Netflix The Rising Star of Cloud

Every disruptive change has its pioneers. Someone must be the first to think of it, someone must be the first to launch it, someone else could be the first to use it at scale. While most observers agree that Amazon Web Services are an undisputed pioneer of cloud computing on the supply side (i.e., among vendors and service providers), year 2010 saw the emergence of Netflix as one of the pioneers in the use of cloud computing by enterprises.

Nextflix, many say, is not a typical enterprise. Even though it’s a big company (employs more than 2,000 people according to its press kit) that is publicly traded on NASDAQ with current market capitalization of slightly over $11B, it’s relatively young (founded in 1997 according to Wikipedia), caters primarily to consumers and its IT is their business (as opposed to a typical enterprise where its IT supports its business - when Netflix was a DVD mailing company, its IT supported its business; as Netflix is transforming itself into a content streaming company, its IT is becoming its business).

Netflix has always been a bit geeky. Their recommendation algorithm has been their prized asset for some time. Also recall, for example, a competition they ran in 2006 offering a big reward to anybody who would develop a better one.

I started following Netflix’s cloud use in 2010. Netflix is a big operation, possibly even regarded by AWS as their “reference” customer. If you follow cloud computing, you couldn’t have missed it.

I watched several presentations given by Adrian Cockcroft (see his interview with Randy Bias) and subscribed to techblog.netflix.com. The latest post there is full of cloud wisdom of a cloud practitioner.

For example, we learn that Netflix went to cloud in search for high availability and agility was almost like a side effect. We learn that Netflix does not want to be a datacenter expert because they regard it as an accidental complexity. Being a consumer brand in a relatively new market segment, they did not want to worry about getting their capacity forecasts right.
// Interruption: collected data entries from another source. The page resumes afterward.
Relaxed surfaces of AgLiCdHg2Te4 (P-42m)

Miller indices refer to the conventional cell with roughly a = 6.6 Å, c = 6.5 Å. A slab's termination, or an adsorbate's site, needn't be the most stable one. Unless it was free, the lattice is the bulk crystal's, which may come from another functional.

A (110) slab (3 Ag, 3 Cd, 6 Hg, 3 Li and 12 Te atoms), relaxed in r2SCAN+rVV10 with the first 9 atoms held:
27
Lattice="6.4176 0 0 0 9.3122 0 0 0 26.0643" pbc="T T F"
Te 1.561 0 11.904
Hg 3.209 2.328 11.88
Te 1.561 4.656 11.856
Hg 3.209 6.984 11.88
Ag 0 0 14.208
Li 3.209 0 14.208
Te 4.856 2.304 14.208
Cd 0 4.656 14.208
Te 4.856 7.008 14.208
Te 1.424 0 6.984
Te 1.627 4.656 7.072
Hg 2.797 2.221 7.834
Hg 2.797 7.092 7.834
Ag 0.169 4.656 9.415
Cd 0.086 0 9.461
Li 3.243 4.656 9.456
Te 4.937 2.368 9.621
Te 4.937 6.945 9.621
Te 1.637 0 16.501
Te 1.623 4.656 16.506
Hg 3.328 2.355 16.628
Hg 3.328 6.957 16.628
Cd 5.811 0 18.137
Ag 5.949 4.656 18.234
Li 3.127 4.656 18.86
Te 4.707 2.356 19.091
Te 4.707 6.956 19.091

A (100) slab (4 Ag, 4 Cd, 8 Hg, 4 Li and 16 Te atoms), relaxed in r2SCAN+rVV10 with the first 14 atoms held:
36
Lattice="6.4176 0 0 0 13.1695 0 0 0 27.5695" pbc="T T F"
Te 1.561 1.629 12.156
Te 4.856 4.956 12.156
Te 1.561 8.214 12.156
Te 4.856 11.54 12.156
Ag 0 0 13.785
Li 3.209 0 13.785
Hg 3.209 3.292 13.785
Ag 0 6.585 13.785
Li 3.209 6.585 13.785
Hg 3.209 9.877 13.785
Te 4.856 1.629 15.414
Te 1.561 4.956 15.414
Te 4.856 8.214 15.414
Te 1.561 11.54 15.414
Ag 0.064 0.266 8.224
Hg 3.233 9.596 8.548
Te 4.577 1.987 8.642
Li 4.227 4.796 8.595
Te 1.428 5.076 8.635
Te 5.13 7.771 8.666
Te 1.564 11.547 9.225
Cd 0.13 3.276 10.327
Cd 6.214 9.66 10.48
Hg 3.506 0.29 10.559
Hg 2.914 6.33 10.585
Hg 2.912 6.875 17.011
Hg 3.504 12.915 16.985
Cd 0.204 3.075 17.089
Cd 6.288 9.861 17.242
Te 4.853 4.963 18.345
Te 1.288 1.186 18.903
Te 1.841 8.572 18.928
Te 4.989 11.66 18.934
Hg 3.185 3.011 19.021
Li 2.191 11.38 18.974
Ag 6.354 6.851 19.346

A (101) slab (3 Ag, 3 Cd, 6 Hg, 3 Li and 12 Te atoms), relaxed in r2SCAN+rVV10 with the first 9 atoms held:
27
Lattice="6.5848 0 0 0 9.1948 0 0 0 25.9512" pbc="T T F"
Cd 3.292 2.121 11.838
Te 1.629 4.402 11.796
Li 0 6.719 11.838
Hg 3.292 6.719 11.838
Te 1.629 9.035 11.881
Te 4.956 2.02 14.118
Hg 0 4.361 14.136
Ag 0 8.958 14.136
Te 4.956 6.702 14.155
Te 1.697 4.342 6.813
Te 1.517 9.054 7.107
Li 0.006 2.239 7.311
Hg 2.977 2.087 7.943
Cd 2.563 6.644 8.126
Ag 0.427 4.641 9.293
Te 5.014 6.699 9.45
Te 5.11 2.394 9.625
Hg 6.53 9.118 9.603
Te 1.732 4.347 16.341
Te 1.724 8.862 16.3
Li 0.118 2.007 16.565
Hg 3.359 2.002 16.606
Cd 3.436 6.602 16.665
Ag 6.184 4.4 18.046
Hg 6.131 8.728 18.125
Te 5.022 2.023 18.805
Te 4.844 6.521 19.021

A (001) slab (4 Ag, 4 Cd, 8 Hg, 4 Li and 16 Te atoms), relaxed in r2SCAN+rVV10 with the first 14 atoms held:
36
Lattice="6.5848 0 0 0 13.1695 0 0 0 27.2352" pbc="T T F"
Te 4.956 1.629 11.97
Te 1.629 4.956 11.97
Te 4.956 8.214 11.97
Te 1.629 11.54 11.97
Li 0 0 13.618
Hg 3.292 0 13.618
Hg 0 3.292 13.618
Li 0 6.585 13.618
Hg 3.292 6.585 13.618
Hg 0 9.877 13.618
Te 1.629 1.629 15.265
Te 4.956 4.956 15.265
Te 1.629 8.214 15.265
Te 4.956 11.54 15.265
Li 0 6.585 7.574
Hg 3.292 0 8.568
Te 1.414 1.85 8.658
Te 5.171 11.32 8.658
Te 5.122 4.68 8.775
Hg 3.292 6.585 8.835
Te 1.463 8.49 8.775
Ag 0 0 10.294
Cd 3.153 3.137 10.411
Ag 0 6.585 10.382
Cd 3.432 10.032 10.411
Cd 3.163 3.424 16.828
Cd 3.421 9.745 16.828
Ag 0 0 16.858
Ag 0 6.585 16.928
Te 4.697 1.492 18.469
Hg 6.528 3.41 18.545
Hg 0.057 9.76 18.545
Te 1.887 11.678 18.469
Te 1.871 5.195 18.565
Te 4.714 7.975 18.565
Li 0 0 19.65

A (112) slab (4 Ag, 4 Cd, 8 Hg, 4 Li and 16 Te atoms), relaxed in r2SCAN+rVV10 with the first 14 atoms held:
36
Lattice="9.3122 0 0 0 11.3094 0 0 0 25.0039" pbc="T T F"
Te 0 2.631 11.114
Te 4.656 2.591 11.142
Li 0 5.463 11.163
Cd 0 11.117 11.163
Ag 4.656 11.117 11.163
Hg 2.328 3.546 12.484
Hg 6.984 3.546 12.484
Te 2.304 6.397 12.52
Te 7.008 6.397 12.52
Li 4.656 1.629 13.805
Ag 0 7.283 13.805
Cd 4.656 7.283 13.805
Te 0 10.067 13.784
Te 4.656 10.106 13.756
Te 2.706 2.785 6.915
Te 0.097 6.322 8.309
Hg 2.655 0.604 8.379
Te 4.945 6.718 8.382
Ag 0.904 3.73 8.754
Cd 4.245 4.12 8.81
Hg 2.45 6.895 9.626
Hg 7.532 7.62 9.847
Te 6.996 10.341 9.755
Te 2.345 9.937 10.1
Li 4.972 8.4 10.699
Hg 2.206 0.114 14.521
Te 7.046 2.387 15.101
Te 2.55 2.733 15.285
Cd 9.284 3.939 15.432
Hg 6.777 10.63 15.502
Ag 5.092 4.146 15.702
Li 0.288 9.095 16.414
Te 4.439 6.597 16.504
Te 0.272 6.367 16.556
Hg 7.005 7.373 16.946
Te 7.588 9.983 17.969

A (101) slab (6 Ag, 6 Cd, 12 Hg, 6 Li and 24 Te atoms), relaxed in r2SCAN+rVV10:
54
Lattice="9.1948 0 0 0 13.1695 0 0 0 28.2728" pbc="T T F"
Te 4.264 11.461 6.851
Te 8.947 11.698 7.133
Li 2.173 0.074 7.229
Hg 1.979 10.288 7.911
Cd 6.561 10.855 8.33
Te 6.765 1.523 9.328
Ag 4.625 12.881 9.313
Te 2.479 1.614 9.403
Te 2.238 8.091 9.53
Te 6.665 8.25 9.529
Hg 0.073 0.254 9.598
Hg 9.041 6.957 10.178
Ag 4.511 6.789 10.262
Hg 6.515 3.016 11.63
Cd 2.102 3.178 11.649
Li 6.782 13.108 11.631
Te 4.417 11.423 11.711
Te 8.927 4.745 11.835
Te 9.064 11.418 11.781
Cd 2.146 9.731 11.874
Li 6.694 6.452 12.032
Te 4.374 4.825 12.073
Hg 6.723 9.809 12.073
Hg 4.321 0.08 13.893
Te 1.888 1.512 13.98
Te 6.732 1.51 14.099
Ag 9.028 6.3 14.146
Ag 8.889 12.885 14.127
Te 1.99 8.095 14.174
Te 6.834 8.096 14.293
Hg 4.401 6.665 14.38
Hg 1.999 3.224 16.2
Te 4.348 11.409 16.2
Li 2.028 13.037 16.241
Cd 6.576 3.147 16.399
Te 8.99 11.33 16.438
Te 8.853 4.833 16.492
Te 4.305 4.838 16.562
Li 1.94 6.523 16.642
Hg 2.207 9.601 16.642
Cd 6.62 9.763 16.624
Ag 4.211 0.204 18.011
Hg 8.876 0.372 18.095
Te 6.484 1.506 18.743
Te 2.057 1.665 18.743
Hg 8.649 6.839 18.675
Te 1.957 8.108 18.945
Te 6.243 8.199 18.87
Ag 4.097 6.296 18.96
Cd 2.161 4.27 19.943
Hg 6.743 3.703 20.362
Li 6.549 6.658 21.044
Te 8.97 5.114 21.14
Te 4.458 4.877 21.422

If you look around the web, you will find that Netflix is running a Java application stack, which makes it close to many other enterprises out there. But the key components that sets them apart is their internal operations platform tailored for Amazon EC2 - from development to QA, to deployment, to monitoring, to trend analysis, to troubleshooting. (It’s important to realize that an “internal operations platform” is not only software - it’s also a set of processes, standard operating procedures, mind set and operations philosophy).

And here is the point of this post (finally!). Netflix essentially has built an enterprise-friendly world-class PaaS for Java. They probably built it without thinking of selling it as a standalone product to other enterprises one day, but I would like to ask - why not? If the world’s biggest web retail operation managed to build a hosting business, why can’t one of the world’s geekiest enterprises build an IT ops platform business as well?

Think about it - Netflix Web Services, Java application hosting, for enterprise by enterprise…

Can’t say for sure if it will happen or when but my gut feel is that it will happen eventually, and if not Netflix then some other cloud customer will enter application hosting (PaaS) business with a platform originally developed for internal needs.

Netflix folks, are you reading this?